Primary Instructor
Directed Studies: Philosophy (Yale University; Spring 2018, 2020)
For four years, I taught the Philosophy section of Directed Studies at Yale. Directed Studies is Yale’s version of a great books program for first year students who are accepted into it. It is an accelerated two-semester sequence on the history of Western philosophy as a part of Yale University's Directed Studies program for first year students. The course begins with Plato and ends with Murdoch. (A full description of the program can be found here.) The syllabi change a bit from year to year, but an example can be found here and here; it is designed by the Yale Philosophy department in consultation with the Directed Studies program.
Early Modern Philosophy (Amherst College; Spring 2019)
This course cover the philosophical tradition initiated by Descartes and coming to an end in Kant. Thematically, the focus of the course is on the different attempts made by thinkers in this tradition to examine anew, from the ground up, our capacity to know the world.
The syllabus can be found here.
Introduction to Philosophy
I have taught a version of Introduction to Philosophy several times - once at Amherst College (there titled “Philosophical Questions”) and many times at Houston Community College, to both college students and high school students.
The most current syllabus for the latter version can be found here.
19th Century Philosophy (University of Houston; Fall 2022)
This course is an advanced undergraduate course, intended to fulfill the requirements of a history of philosophy course for the major.

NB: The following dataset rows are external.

Calculated properties

PBEsol on r2SCAN geometries predicts that slip by 1/3[2-1-10] on (0001) in SiC (P63mc) (4H polytype, in the shuffle set, under 3% tensile strain along the plane's normal, counting the work against that constant stress) (remark: not checked against measurements) has an unstable stacking fault energy γ_usf with in-plane relaxation also allowed of 3489 mJ/m².
PBEsol on r2SCAN geometries predicts that slip by 1/6[11-2] on the (111) plane in GaP (F-43m) (in the glide set, with 2×10²⁰ free holes per cm³) (remark: not checked against measurements) has an unstable stacking-fault energy, relaxed only along the normal of 1338 mJ/m² and a GSFE at full slip (normal relaxation only) of 37.4 mJ/m².
PBEsol on r2SCAN geometries gives slip by 1/3[-12-10] on the (10-10) plane in AlN (P63mc) (between atomic planes 1.79 Å apart, with 2×10²⁰ free holes per cm³) (remark: not checked against measurements) an unstable stacking-fault energy, relaxed only along the normal of 2458 mJ/m².
PBEsol on r2SCAN geometries gives shear displacement by [010] across the (001) plane in NiSi (Pnma) (between atomic planes 0.93 Å apart, axes b < a < c) (remark: not checked against measurements) an unstable stacking-fault energy, relaxed only along the normal of 1967 mJ/m².
LDA on r2SCAN geometries predicts that slip by [001] on (100) in Nb (Im-3m) (remark: not checked against measurements) has an unstable stacking-fault energy, relaxed only along the normal of 2122 mJ/m².
r2SCAN gives slip by 1/3[-1-123] on the (11-22) plane in Sc (P63/mmc) (remark: not checked against measurements) an unstable stacking fault energy γ_usf with in-plane relaxation also allowed of 668 mJ/m² and a fractional slip displacement at the energy maximum, with lateral as well as normal relaxation of 0.71.
r2SCAN predicts that slip by 1/2[1-10] on (111) in ZnSe (F-43m) (in the shuffle set, under 2% compressive biaxial strain in the plane) (remark: not checked against measurements) has an unstable stacking-fault energy, relaxed only along the normal of 828 mJ/m², a position of the unstable stacking fault as a fraction of the slip vector (normal relaxation only) of 0.5 and a peak restoring shear stress from the GSFE curve, normal-only relaxation of 7.05 GPa.
PBEsol on r2SCAN geometries gives slip by 1/2[1-10] on (111) in TiAl (P4/mmm) (remark: not checked against measurements) an unstable stacking fault energy γ_usf with in-plane relaxation also allowed of 519 mJ/m².
r2SCAN gives slip by [100] on (010) in TiSi2 (Cmcm) (between atomic planes 1.58 Å apart, axes a < c < b) (remark: not checked against measurements; this method probably overstates the magnetism; the true top may lie between two points) an unstable stacking-fault energy, relaxed only along the normal of 2128 mJ/m², a position of the unstable stacking fault as a fraction of the slip vector (normal relaxation only) of 0.37 and a peak restoring shear stress from the GSFE curve, normal-only relaxation of 28.52 GPa.
HSE06 on r2SCAN geometries predicts that slip by 1/2[1-10] on the (111) plane in AlSb (F-43m) (in the shuffle set, with 2×10²⁰ free electrons per cm³) (remark: not checked against measurements) has an unstable stacking-fault energy, relaxed only along the normal of 960 mJ/m².
PBEsol on r2SCAN geometries gives slip by 1/3[-12-10] on the (10-11) plane in Zn (P63/mmc) (remark: not checked against measurements) an unstable stacking-fault energy, relaxed only along the normal of 565 mJ/m².
PBEsol on r2SCAN geometries predicts that slip by 1/2[1-10] on the (110) plane in InSb (F-43m) (remark: not checked against measurements) has an unstable stacking fault energy γ_usf with in-plane relaxation also allowed of 718 mJ/m².
PBEsol on r2SCAN geometries predicts that shear displacement by [001] across the (110) plane in AlRu (Pm-3m) (under 3% tensile strain along the plane's normal, counting the work against that constant stress) (remark: not checked against measurements) has an unstable stacking-fault energy, relaxed only along the normal of 906 mJ/m².
LDA on r2SCAN geometries gives slip by 1/3[2-1-10] on the (0001) plane in Ti (P63/mmc) (remark: not checked against measurements) an unstable stacking-fault energy, relaxed only along the normal of 467 mJ/m².
HSE06 on r2SCAN geometries predicts that slip by 1/3[-1-123] on the (11-22) plane in SZn (P63mc) (between atomic planes 1.22 Å apart) (remark: not checked against measurements) has an unstable stacking-fault energy, relaxed only along the normal of 1259 mJ/m².
RPBE on r2SCAN geometries predicts that slip by 1/3[1-100] on the (0001) plane in Be (P63/mmc) (remark: not checked against measurements) has an unstable stacking-fault energy, relaxed only along the normal of 804 mJ/m² and a GSFE at full slip (normal relaxation only) of 502 mJ/m².
HSE06 on r2SCAN geometries gives slip by 1/6[11-2] on (111) in Ge (Fd-3m) (in the glide set, with 2×10²⁰ free electrons per cm³) (remark: not checked against measurements; the cell has little or no gap) an unstable stacking-fault energy, relaxed only along the normal of 1752 mJ/m² and a GSFE at full slip (normal relaxation only) of 68.7 mJ/m².
HSE06 on r2SCAN geometries gives slip by 1/6[11-2] on the (111) plane in AsGa (F-43m) (in the glide set) (remark: not checked against measurements) an unstable stacking-fault energy, relaxed only along the normal of 1341 mJ/m² and a GSFE at full slip (normal relaxation only) of 40.7 mJ/m².
PBEsol on r2SCAN geometries gives slip by 1/6[11-2] on the (111) plane in Ir (Fm-3m) (remark: not checked against measurements) an unstable stacking-fault energy, relaxed only along the normal of 730 mJ/m² and a GSFE at full slip (normal relaxation only) of 388 mJ/m².
PBEsol on r2SCAN geometries gives slip by 1/3[11-20] on (0001) in HfB2 (P6/mmm) (between atomic planes 1.74 Å apart) (remark: not checked against measurements) an unstable stacking fault energy γ_usf with in-plane relaxation also allowed of 3210 mJ/m².
r2SCAN predicts that slip by 1/2[1-10] on the (110) plane in Al2Pt (Fm-3m) (between atomic planes 2.09 Å apart) (remark: not checked against measurements) has an unstable stacking-fault energy, relaxed only along the normal of 1435 mJ/m², a position of the unstable stacking fault as a fraction of the slip vector (normal relaxation only) of 0.5 and a peak restoring shear stress from the GSFE curve, normal-only relaxation of 10.63 GPa.
RPBE on r2SCAN geometries predicts that slip by 1/2[1-10] on the (111) plane in CoSi2 (Fm-3m) (between atomic planes 1.52 Å apart, under 3% tensile strain along the plane's normal, counting the work against that constant stress) (remark: not checked against measurements) has an unstable stacking-fault energy, relaxed only along the normal of 1364 mJ/m².
LDA on r2SCAN geometries gives slip by 1/2[11-1] on the (112) plane in CuZn (Pm-3m) (remark: not checked against measurements) an unstable stacking-fault energy, relaxed only along the normal of 477 mJ/m² and a GSFE at full slip (normal relaxation only) of 138 mJ/m².
r2SCAN gives slip by 1/2[1-1-1] on the (110) plane in In (I4/mmm) (remark: not checked against measurements) an unstable stacking-fault energy, relaxed only along the normal of 59.7 mJ/m², a position of the unstable stacking fault as a fraction of the slip vector (normal relaxation only) of 0.44 and a peak restoring shear stress from the GSFE curve, normal-only relaxation of 0.83 GPa.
First-principles data

Hf3Rh4Ag (R-3m) by DFT-r2SCAN → plasma frequency ωp 3.99 eV, vF,rms 3.85 ×10⁵ m/s, resistivity–mean free path product (ρλ) 13.4 ×10⁻¹⁶ Ω m², min. plasma freq. 3.63 eV, maximum plasma frequency 4.16 eV, figure of merit ρλ along the optimal transport axis 12.6 ×10⁻¹⁶ Ω m²
orthorhombic antimony phosphate (SbPO4) (#63) by DFT-r2SCAN → calculated lowest direct bandgap including spin-orbit interaction 4.27 eV
tetragonal Rh2FeAl (#123) by DFT-r2SCAN → local magnetic moment on Rh 0.59 μB, local magnetic moment on Fe 3.43 μB
orthorhombic LiSbOS (#29) by r2SCAN+rVV10 shifted to the HSE06 gap → calculated absorption threshold measured from the band-gap energy 0.45 eV, E_onset (direct absorption, α = 10/μm) 2.70 eV, α_dir(589 nm) 0.00 per μm, ideal solar conversion efficiency of a 0.5 micron thick PV cell without phonon-assisted absorption 14.6 %
SrLa2PtO5 (P4/mbm) by DFT-r2SCAN → electron eff. mass (ab plane) 0.76 m_0, electron m* (∥ c) 1.4 m_0
triclinic C24H20O10S2 (#2) by r2SCAN+rVV10 shifted to the HSE06 gap → E_onset (direct absorption, α = 1/μm) 3.37 eV, calculated absorption threshold measured from the band-gap energy 0.15 eV, E_onset (direct absorption, α = 10/μm) 3.56 eV, α_dir(589 nm) 0.00 per μm, ideal solar conversion efficiency of a 0.5 micron thick PV cell without phonon-assisted absorption 1.9 %
tetragonal Sc6Zr2Ti (#136) by DFT-r2SCAN → average Bader charge of Sc 0.86 e, average Bader charge of Zr -2.21 e, average Bader charge of Ti -0.71 e
orthorhombic La2MgFe2 (#65) by DFT-r2SCAN → plasma frequency ωp 3.31 eV, vF,rms 4.19 ×10⁵ m/s, resistivity–mean free path product (ρλ) 20.2 ×10⁻¹⁶ Ω m², min. plasma freq. 2.73 eV, maximum plasma frequency 3.80 eV, figure of merit ρλ along the optimal transport axis 15.9 ×10⁻¹⁶ Ω m²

First-principles data

Within CCSD(T)//ωB97X-D3(BJ), the H-loss channel forming Nb(O)H2⁻ in DEA to gaseous Nb(O)H3 (remark: not checked against measurements; some of this molecule's thresholds have a large triples correction) is found to have an Eth (thermochemical, 0 K) of 1.47 eV. the gas-phase ion-pair formation e⁻ + SeHMe → SeH⁻ + CH3⁺ + e⁻ was studied in PBE0-D3(BJ)//ωB97X-D3(BJ) (remark: not checked against measurements), where its Eth (thermochemical, 0 K) equals 10.55 eV. Within PBE0-D3(BJ)//ωB97X-D3(BJ), the dissociative attachment process e + ReOF2 → F⁻ + ReOF in the gas phase (remark: not checked against measurements) is found to have an Eth (thermochemical, 0 K) of 2.17 eV. Within B2GP-PLYP-D3(BJ)//ωB97X-D3(BJ), the gas-phase dissociative electron attachment e⁻ + SnEtCl → SnEt + Cl⁻ (remark: not checked against measurements) is found to have an Eth (thermochemical, 0 K) of 0.47 eV. Within PBE0-D3(BJ)//ωB97X-D3(BJ), dissociative electron capture by IrCl3(NH2) in the gas phase giving IrCl3 + NH2⁻ (remark: not checked against measurements) is found to have an Eth (thermochemical, 0 K) of 2.05 eV. Within PBE0-D3(BJ)//ωB97X-D3(BJ), the gas-phase dissociative ionization e⁻ + SeOBr2 → SeOBr + Br⁺ + 2 e⁻ (remark: not checked against measurements) is found to have an Eth (thermochemical, 0 K) of 13.47 eV. the gas-phase ion-pair formation e⁻ + AsCl2(NHMe) → AsCl(NHMe)⁺ + Cl⁻ + e⁻ was studied in r2SCAN-D4//ωB97X-D3(BJ) (remark: not checked against measurements), where its Eth (thermochemical, 0 K) equals 6.82 eV. the gas-phase dissociative electron attachment e⁻ + GaF3(PMe3) → GaF2(PMe3) + F⁻ was studied in PBE0-D3(BJ)//ωB97X-D3(BJ) (remark: not checked against measurements), where its Eth (thermochemical, 0 K) equals 2.27 eV.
{"formula": "slab model of the orthorhombic Pca21 ZrO2 (111) surface (free-standing, 3 cation layers)", "case": "polar axis along c, 4 H2O adsorbed on each surface per 46 Å² cell", "xc": "HSE06 on r2SCAN+rVV10 geometries", "remark": "not checked against measurements; some molecules are loosely bound and turn easily; sensitive to the arrangement of H; the k-mesh can miss a band edge", "ionization potential (IP) on the positive-polarization side [eV]": 5.94, "ionization energy of the negative polar surface [eV]": 6.54, "depth of the conduction band minimum below the vacuum level of the positive polar face [eV]": 0.96, "electron affinity of the negative polar surface [eV]": 1.55, "calculated bandgap (counting any surface states) [eV]": 4.99}
{"formula": "slab model of the orthorhombic Pca21 Hf0.5Zr0.5O2 (100) surface (free-standing, 8 cation layers)", "case": "polar axis along c, alternating Hf and Zr planes, clean surfaces", "xc": "one-shot HSE06 on r2SCAN+rVV10 orbitals and geometries", "remark": "not checked against measurements; the k-mesh can miss a band edge", "ionization potential (IP) on the positive-polarization side [eV]": 8.06, "ionization energy of the negative polar surface [eV]": 8.36, "depth of the conduction band minimum below the vacuum level of the positive polar face [eV]": 3.04, "electron affinity of the negative polar surface [eV]": 3.33, "calculated bandgap (counting any surface states) [eV]": 5.02}
{"formula": "a free-standing (101) film of 8 cation layers cut from polar orthorhombic (Pca21) HfO2", "case": "polar axis c, with 2 × (O replaced by 2 F) on each face per 36 Å² cell", "xc": "r2SCAN+rVV10", "remark": "the same calculation in HSE06 missed its lab check; it may have no barrier to the lower form; only metastable; the k-mesh can miss a band edge", "ionization energy (IE) from the bulk VBM at the face with positive polarization charge [eV]": 8.38, "E_vac − E_VBM(bulk) at the negative polar surface [eV]": 10.02}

The focus of the course is on freedom. In attempting to save freedom from the threat posed by nihilism and by natural science, many philosophers in the 19th century came to think that my freedom is dependent upon your freedom, and yours is dependent upon mine. This idea proved to be one of the most influential of the period, as it seems to ground a revolutionary politics grounded on the thought that the freedom of any depends upon the freedom of all. We will explore the idea of mutual recognition and its relation to our freedom by reading the original sources of the idea (Fichte and Hegel), some of the later philosophers influenced by the idea (Marx, du Bois, de Beauvoir, Althusser, Butler), and some of the revolutionary political theories that it helped spawn.
Of course, no significant claims in philosophy go without challenge, and we will spend several weeks reading some of the most influential challenges to the focus on freedom: Kierkegaard’s attempt to show that such a view was incompatible with religion and a genuine faith in God, and Nietzsche’s attempt to show that that idea of freedom (and the associated theories of morality) has its roots in resentment and needs to be abandoned.
The syllabus can be found here.
Ancient Philosophy (University of Houston; Fall 2022)
This course is an advanced undergraduate course, intended to fulfill the requirements of a history of philosophy course for the major.
Ancient philosophers all thought of philosophy as a way of life: they philosophized with the direct aim of living well, of attaining what they called happiness (eudaimonia). In this course we will focus on some of the themes they explored in pursuit of that goal, with the idea that perhaps we too can come closer to eudaimonia through sharing their thoughts.
We will start the course with Plato’s famous discussions of love in his Symposium: what are the different kinds of love? is there a kind of love that ranks higher than all other kinds? is it good to love, and why (not)? We will then turn to one of the greatest masterpieces in all of human thinking, Plato’s Republic, where we will consider whether the just life is a happy one and what role the organization of society has to play in our answer to that question. After that we will consider Aristotle’s account of virtue and the purpose of a human life by reading the Nicomachean Ethics. We will see how that fits into his view of the universe as a whole, by considering excerpts from his theories of the soul, of God, and of being. Finally, we will spend a few weeks considering the challenge posed by skepticism (originally understood to be a way of life too, one that rivals the views we consider earlier in the class), and do our best to understand what Plato and Aristotle might have said in response. Occasionally, throughout the course, we will read works by contemporary authors that either offer helpful interpretations of what the ancients are up to, or take up their topics in ways that directly bear on contemporary life.
The syllabus can be found here.
Teaching Assistant
Marx's Capital (for Anton Ford, University of Chicago; Fall 2016)
In this course, we read nearly all of Capital, Vol. 1.
Wittgenstein's Philosophical Investigations (for Jason Bridges, University of Chicago; Winter 2014)
In this course, we read through most of the first part of the Investigations and Saul Kripke's Wittgenstein on Rules and Private Language.
History of Philosophy 1: Ancient Philosophy (for Gabriel Lear; Fall 2013)
In this course, we read Plato's Euthyphro, Laches, Meno and Symposium, selections from Aristotle's Physics, Metaphysics, de Anima, and Nichomachean Ethics, and selections from Cicero and Epictetus.
History of Philosophy 3: Kant and 19th Century Philosophy (for Anselm Mueller; Spring 2013)
In this course, we read most of Kant's Critique of Pure Reason and selections from Hegel's Phenomenology.